I calculated this would leave us with a one month window to get a new dog as the stars aligned: morning sickness must have subsided, Banana would train her as much as possible, 4 months to potty train deadline (before the baby came), oh, and a puppy at our itty bitty, underfunded animal control. And did I mention, I wanted a medium-sized Brittany spaniel? Female. Pssh, shouldn’t be so hard.

Well, wouldn’t you know it? On November 30 of last year, a litter of Brittany/Pit bull mix pups had been dropped off. All had been adopted or sent to the puppy adoption center an hour away, except one little girl, who was on hold for three days. We put our name second in line, and waited.

I worried myself sick about bringing the much-maligned pit bull anything in our house, and talked it out with my brother-in-law, the vet. He had no reservations, and said he worries more about a poorly trained shit-zhu. A friend pointed me to this reassuring website in the meantime: Saving the St. Francis Terrier. These dogs have extremely high pain tolerance, and have always been considered family pets–shocking, huh? Ok, red light went to yellow. Besides, I had done some temperament exercises, and she passed with flying colors. So, when we got the call, I was ready for another magical rescue animal experience from our $60 pound puppy.

And the reality, is, well, slightly more work than we had anticipated. We crated her, and became the pack leaders pretty easily. We have her kennel in the living room, and she’s not allowed upstairs. She is kind with the children, and tolerates all manner of abuse from the newly mobile Hoss. She is shamelessly adorable, inheriting all of the best qualities of both breeds.

Puppy Love

From her Pit side, she is smooth coated, has muscle-y little legs, has a high pain tolerance, doesn’t hate cats, and is remarkably trainable. From her Brittany side, she has a soft mouth (granted we worked on this almost obsessively her first few months-jamming our hands in her food bowl and inserting our fingers in her mouth while she was chewing a toy), boxy ears and dainty face, and a fascinating slow-motion point/stalking of the unfortunate squirrels that wander into our backyard.

WHAT IS BEING ASKED —
List every trait that the text about adopting a Brittany/Pit bull mix puppy attributes to the dog's Pit side.

INFORMATION GIVEN —
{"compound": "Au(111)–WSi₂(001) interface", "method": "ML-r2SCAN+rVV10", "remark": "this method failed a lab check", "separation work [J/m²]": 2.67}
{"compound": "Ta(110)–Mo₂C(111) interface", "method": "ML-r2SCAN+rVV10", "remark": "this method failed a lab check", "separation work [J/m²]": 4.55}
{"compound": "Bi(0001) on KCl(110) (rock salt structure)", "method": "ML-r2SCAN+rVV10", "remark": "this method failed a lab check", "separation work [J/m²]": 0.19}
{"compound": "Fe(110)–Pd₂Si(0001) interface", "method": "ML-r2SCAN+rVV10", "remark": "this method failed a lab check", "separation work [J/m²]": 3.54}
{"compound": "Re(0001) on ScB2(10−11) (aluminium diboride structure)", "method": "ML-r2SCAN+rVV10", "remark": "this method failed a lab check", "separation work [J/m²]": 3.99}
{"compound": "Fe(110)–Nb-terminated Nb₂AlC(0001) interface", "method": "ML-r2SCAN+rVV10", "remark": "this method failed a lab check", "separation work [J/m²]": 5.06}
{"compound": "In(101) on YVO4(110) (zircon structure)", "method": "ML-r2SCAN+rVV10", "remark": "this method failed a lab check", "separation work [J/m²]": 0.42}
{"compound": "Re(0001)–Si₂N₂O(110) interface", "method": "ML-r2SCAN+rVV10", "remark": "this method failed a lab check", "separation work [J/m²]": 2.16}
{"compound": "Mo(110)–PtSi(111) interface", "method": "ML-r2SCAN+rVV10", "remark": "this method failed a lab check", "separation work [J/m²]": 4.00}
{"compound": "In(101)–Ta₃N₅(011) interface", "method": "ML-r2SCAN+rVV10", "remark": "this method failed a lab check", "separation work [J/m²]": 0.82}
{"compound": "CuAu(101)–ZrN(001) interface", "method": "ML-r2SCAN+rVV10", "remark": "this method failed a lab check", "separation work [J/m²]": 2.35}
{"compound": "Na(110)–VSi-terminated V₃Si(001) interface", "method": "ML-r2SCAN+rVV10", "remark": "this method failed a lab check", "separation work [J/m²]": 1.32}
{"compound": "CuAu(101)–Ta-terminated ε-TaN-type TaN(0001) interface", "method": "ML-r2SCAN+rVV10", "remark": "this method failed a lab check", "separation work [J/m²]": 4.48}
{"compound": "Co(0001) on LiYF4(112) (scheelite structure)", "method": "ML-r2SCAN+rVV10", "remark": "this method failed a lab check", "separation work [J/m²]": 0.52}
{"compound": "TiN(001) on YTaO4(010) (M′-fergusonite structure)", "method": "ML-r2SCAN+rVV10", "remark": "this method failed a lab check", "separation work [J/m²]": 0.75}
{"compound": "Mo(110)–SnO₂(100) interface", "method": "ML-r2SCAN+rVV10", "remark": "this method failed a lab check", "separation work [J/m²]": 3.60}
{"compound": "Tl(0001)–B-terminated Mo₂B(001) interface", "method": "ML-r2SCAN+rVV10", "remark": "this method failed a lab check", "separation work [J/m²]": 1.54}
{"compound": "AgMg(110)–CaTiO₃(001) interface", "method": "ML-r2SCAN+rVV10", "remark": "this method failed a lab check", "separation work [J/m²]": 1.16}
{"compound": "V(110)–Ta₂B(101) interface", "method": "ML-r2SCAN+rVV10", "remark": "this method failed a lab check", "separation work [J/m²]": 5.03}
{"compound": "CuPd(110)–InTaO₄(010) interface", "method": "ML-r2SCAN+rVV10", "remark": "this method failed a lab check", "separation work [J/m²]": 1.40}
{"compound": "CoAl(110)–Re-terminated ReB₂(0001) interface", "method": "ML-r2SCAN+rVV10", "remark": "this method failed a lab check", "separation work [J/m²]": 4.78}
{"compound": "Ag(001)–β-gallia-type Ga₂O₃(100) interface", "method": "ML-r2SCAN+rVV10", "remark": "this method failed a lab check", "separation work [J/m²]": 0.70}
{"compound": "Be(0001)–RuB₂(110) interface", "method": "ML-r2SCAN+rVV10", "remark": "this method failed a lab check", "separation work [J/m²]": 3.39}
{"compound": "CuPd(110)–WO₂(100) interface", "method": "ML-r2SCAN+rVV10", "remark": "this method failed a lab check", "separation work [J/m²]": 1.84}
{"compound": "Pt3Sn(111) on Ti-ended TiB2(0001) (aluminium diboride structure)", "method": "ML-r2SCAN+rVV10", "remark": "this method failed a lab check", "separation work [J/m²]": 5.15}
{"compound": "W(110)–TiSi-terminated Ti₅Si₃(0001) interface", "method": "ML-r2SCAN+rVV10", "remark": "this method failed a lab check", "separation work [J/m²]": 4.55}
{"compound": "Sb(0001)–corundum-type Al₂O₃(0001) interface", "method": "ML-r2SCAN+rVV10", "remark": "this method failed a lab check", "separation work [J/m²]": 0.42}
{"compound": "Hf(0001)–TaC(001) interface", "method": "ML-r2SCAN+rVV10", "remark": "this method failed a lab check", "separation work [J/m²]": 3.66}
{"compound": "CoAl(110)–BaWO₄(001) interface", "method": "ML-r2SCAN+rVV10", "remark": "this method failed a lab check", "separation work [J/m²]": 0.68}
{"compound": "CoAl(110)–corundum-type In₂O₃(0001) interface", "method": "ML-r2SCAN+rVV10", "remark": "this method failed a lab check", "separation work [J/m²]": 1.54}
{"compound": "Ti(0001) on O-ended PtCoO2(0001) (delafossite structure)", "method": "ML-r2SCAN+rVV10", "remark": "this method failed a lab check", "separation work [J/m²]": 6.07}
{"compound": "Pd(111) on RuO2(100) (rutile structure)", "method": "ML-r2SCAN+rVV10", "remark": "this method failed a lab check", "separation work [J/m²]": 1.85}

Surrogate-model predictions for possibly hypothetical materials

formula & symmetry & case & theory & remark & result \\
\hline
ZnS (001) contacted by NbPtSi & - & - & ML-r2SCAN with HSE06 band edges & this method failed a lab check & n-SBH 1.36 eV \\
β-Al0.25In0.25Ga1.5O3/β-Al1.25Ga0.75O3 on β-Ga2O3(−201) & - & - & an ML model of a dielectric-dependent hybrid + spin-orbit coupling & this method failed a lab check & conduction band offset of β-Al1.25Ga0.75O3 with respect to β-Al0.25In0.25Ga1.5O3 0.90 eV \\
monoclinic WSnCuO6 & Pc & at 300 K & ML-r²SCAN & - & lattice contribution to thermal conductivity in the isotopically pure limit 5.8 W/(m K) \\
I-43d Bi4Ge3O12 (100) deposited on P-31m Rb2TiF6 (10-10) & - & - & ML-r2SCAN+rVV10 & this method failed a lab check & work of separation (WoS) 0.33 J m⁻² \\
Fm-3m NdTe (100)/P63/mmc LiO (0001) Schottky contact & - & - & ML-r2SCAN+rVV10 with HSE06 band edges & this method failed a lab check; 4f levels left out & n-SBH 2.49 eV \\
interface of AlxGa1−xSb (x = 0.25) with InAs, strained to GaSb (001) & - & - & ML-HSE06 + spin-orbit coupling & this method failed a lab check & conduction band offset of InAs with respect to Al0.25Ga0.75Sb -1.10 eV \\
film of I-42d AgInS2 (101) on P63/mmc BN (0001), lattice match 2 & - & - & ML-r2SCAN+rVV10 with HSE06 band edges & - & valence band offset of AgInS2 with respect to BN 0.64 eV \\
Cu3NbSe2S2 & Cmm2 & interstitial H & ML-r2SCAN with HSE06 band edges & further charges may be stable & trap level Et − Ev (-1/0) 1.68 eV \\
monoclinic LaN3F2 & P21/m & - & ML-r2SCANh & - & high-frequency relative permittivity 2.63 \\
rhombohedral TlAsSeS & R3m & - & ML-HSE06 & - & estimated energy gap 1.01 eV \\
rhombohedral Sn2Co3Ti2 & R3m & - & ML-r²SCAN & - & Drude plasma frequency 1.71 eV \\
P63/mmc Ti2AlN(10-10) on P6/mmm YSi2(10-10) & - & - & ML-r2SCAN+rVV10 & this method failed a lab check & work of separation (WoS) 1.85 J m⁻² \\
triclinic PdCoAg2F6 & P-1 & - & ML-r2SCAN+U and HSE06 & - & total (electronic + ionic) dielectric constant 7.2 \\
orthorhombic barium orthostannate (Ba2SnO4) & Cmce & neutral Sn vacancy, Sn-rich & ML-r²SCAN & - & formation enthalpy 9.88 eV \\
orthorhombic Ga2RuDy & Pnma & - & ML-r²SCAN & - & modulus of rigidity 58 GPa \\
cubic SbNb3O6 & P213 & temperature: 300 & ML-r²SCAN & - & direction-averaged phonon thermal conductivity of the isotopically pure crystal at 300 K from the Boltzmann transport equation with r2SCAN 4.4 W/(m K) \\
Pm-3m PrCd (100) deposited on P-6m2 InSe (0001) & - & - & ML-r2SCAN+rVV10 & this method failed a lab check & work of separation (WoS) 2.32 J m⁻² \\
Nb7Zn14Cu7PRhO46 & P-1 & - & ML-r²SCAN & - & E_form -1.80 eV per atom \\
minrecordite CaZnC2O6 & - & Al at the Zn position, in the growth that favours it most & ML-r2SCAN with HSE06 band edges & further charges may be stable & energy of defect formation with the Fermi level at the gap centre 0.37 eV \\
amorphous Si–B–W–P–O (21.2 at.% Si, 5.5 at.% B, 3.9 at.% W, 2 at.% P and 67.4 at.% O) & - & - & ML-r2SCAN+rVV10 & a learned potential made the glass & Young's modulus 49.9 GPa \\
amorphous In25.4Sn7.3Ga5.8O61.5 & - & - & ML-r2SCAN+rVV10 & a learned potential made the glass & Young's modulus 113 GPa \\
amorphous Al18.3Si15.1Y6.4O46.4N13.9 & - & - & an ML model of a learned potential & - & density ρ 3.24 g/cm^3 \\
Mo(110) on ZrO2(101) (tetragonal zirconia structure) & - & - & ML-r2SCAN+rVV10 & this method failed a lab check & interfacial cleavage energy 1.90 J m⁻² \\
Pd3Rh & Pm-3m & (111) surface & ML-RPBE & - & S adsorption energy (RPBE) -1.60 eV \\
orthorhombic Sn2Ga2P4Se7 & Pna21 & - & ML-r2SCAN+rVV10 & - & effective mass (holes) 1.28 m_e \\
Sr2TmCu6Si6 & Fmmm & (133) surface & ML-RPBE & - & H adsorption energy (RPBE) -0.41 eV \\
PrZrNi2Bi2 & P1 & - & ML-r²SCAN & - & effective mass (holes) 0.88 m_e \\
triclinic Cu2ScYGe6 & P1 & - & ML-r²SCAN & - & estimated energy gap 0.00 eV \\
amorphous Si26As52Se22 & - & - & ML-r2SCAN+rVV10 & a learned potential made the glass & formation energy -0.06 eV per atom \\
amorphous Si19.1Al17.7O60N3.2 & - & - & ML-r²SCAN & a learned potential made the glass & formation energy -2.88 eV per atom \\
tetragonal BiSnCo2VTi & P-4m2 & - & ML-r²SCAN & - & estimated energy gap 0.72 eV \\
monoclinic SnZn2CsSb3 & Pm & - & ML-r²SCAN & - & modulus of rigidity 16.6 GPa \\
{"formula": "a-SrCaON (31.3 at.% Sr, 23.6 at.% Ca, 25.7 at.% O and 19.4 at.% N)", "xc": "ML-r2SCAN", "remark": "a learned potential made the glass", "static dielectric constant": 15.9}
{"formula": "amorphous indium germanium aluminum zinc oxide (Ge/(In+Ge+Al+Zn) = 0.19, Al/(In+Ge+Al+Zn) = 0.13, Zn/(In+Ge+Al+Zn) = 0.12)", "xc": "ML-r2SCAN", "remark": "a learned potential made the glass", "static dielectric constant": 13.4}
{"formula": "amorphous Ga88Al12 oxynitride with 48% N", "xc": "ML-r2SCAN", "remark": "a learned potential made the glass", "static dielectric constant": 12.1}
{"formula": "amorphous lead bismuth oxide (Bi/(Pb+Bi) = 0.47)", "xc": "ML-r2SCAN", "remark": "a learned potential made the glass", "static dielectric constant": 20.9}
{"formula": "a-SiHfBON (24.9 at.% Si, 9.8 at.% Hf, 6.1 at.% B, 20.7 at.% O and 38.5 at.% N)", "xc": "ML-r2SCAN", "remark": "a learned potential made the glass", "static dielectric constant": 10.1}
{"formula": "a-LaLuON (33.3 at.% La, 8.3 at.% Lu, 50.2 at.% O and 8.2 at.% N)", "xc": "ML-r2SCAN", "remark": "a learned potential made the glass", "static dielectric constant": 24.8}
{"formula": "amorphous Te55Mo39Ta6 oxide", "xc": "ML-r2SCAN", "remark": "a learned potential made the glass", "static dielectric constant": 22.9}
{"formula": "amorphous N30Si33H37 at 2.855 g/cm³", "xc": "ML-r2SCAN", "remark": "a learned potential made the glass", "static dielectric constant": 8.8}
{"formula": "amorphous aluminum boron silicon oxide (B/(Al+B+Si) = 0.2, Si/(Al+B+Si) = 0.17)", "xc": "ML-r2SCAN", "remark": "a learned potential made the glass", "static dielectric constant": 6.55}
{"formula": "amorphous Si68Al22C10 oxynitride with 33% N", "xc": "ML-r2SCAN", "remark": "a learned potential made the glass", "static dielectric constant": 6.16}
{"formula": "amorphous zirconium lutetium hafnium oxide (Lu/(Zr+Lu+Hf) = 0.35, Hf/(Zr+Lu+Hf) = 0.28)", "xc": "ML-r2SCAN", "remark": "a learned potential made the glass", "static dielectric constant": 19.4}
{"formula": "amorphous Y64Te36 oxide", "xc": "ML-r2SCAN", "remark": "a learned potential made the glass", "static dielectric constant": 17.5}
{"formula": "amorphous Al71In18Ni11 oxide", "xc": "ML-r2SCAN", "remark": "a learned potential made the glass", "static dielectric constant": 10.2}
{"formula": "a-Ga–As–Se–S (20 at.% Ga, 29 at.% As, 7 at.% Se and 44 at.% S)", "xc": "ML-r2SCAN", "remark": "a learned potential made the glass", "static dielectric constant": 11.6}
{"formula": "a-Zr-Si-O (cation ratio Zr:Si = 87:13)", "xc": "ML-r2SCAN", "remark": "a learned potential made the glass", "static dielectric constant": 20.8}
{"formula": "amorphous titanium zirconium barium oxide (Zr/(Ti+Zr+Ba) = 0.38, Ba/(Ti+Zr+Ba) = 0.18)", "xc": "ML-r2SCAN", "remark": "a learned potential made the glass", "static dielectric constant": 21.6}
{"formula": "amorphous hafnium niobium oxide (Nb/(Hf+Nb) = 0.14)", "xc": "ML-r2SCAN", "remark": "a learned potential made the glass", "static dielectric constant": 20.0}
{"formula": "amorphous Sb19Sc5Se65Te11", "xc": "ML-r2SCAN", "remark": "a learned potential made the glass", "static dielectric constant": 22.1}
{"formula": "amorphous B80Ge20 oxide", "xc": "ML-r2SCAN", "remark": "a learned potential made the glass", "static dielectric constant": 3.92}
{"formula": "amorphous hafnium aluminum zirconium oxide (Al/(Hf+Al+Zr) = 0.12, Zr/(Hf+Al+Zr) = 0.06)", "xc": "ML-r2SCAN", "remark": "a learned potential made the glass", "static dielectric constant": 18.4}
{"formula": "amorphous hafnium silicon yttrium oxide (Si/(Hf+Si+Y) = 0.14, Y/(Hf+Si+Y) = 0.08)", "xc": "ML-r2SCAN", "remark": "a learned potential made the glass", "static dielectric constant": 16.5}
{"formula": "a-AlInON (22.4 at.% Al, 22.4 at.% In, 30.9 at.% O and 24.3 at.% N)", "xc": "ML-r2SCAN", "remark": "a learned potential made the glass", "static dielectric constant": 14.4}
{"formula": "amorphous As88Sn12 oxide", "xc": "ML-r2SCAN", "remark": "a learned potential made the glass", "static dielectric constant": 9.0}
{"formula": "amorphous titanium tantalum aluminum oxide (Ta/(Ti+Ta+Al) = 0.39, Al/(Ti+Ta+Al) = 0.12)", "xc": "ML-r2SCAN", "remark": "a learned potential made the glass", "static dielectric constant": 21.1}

REPLY —
- Smooth coated
- Muscle-y little legs
- A high pain tolerance
- Doesn't hate cats
- Remarkably trainable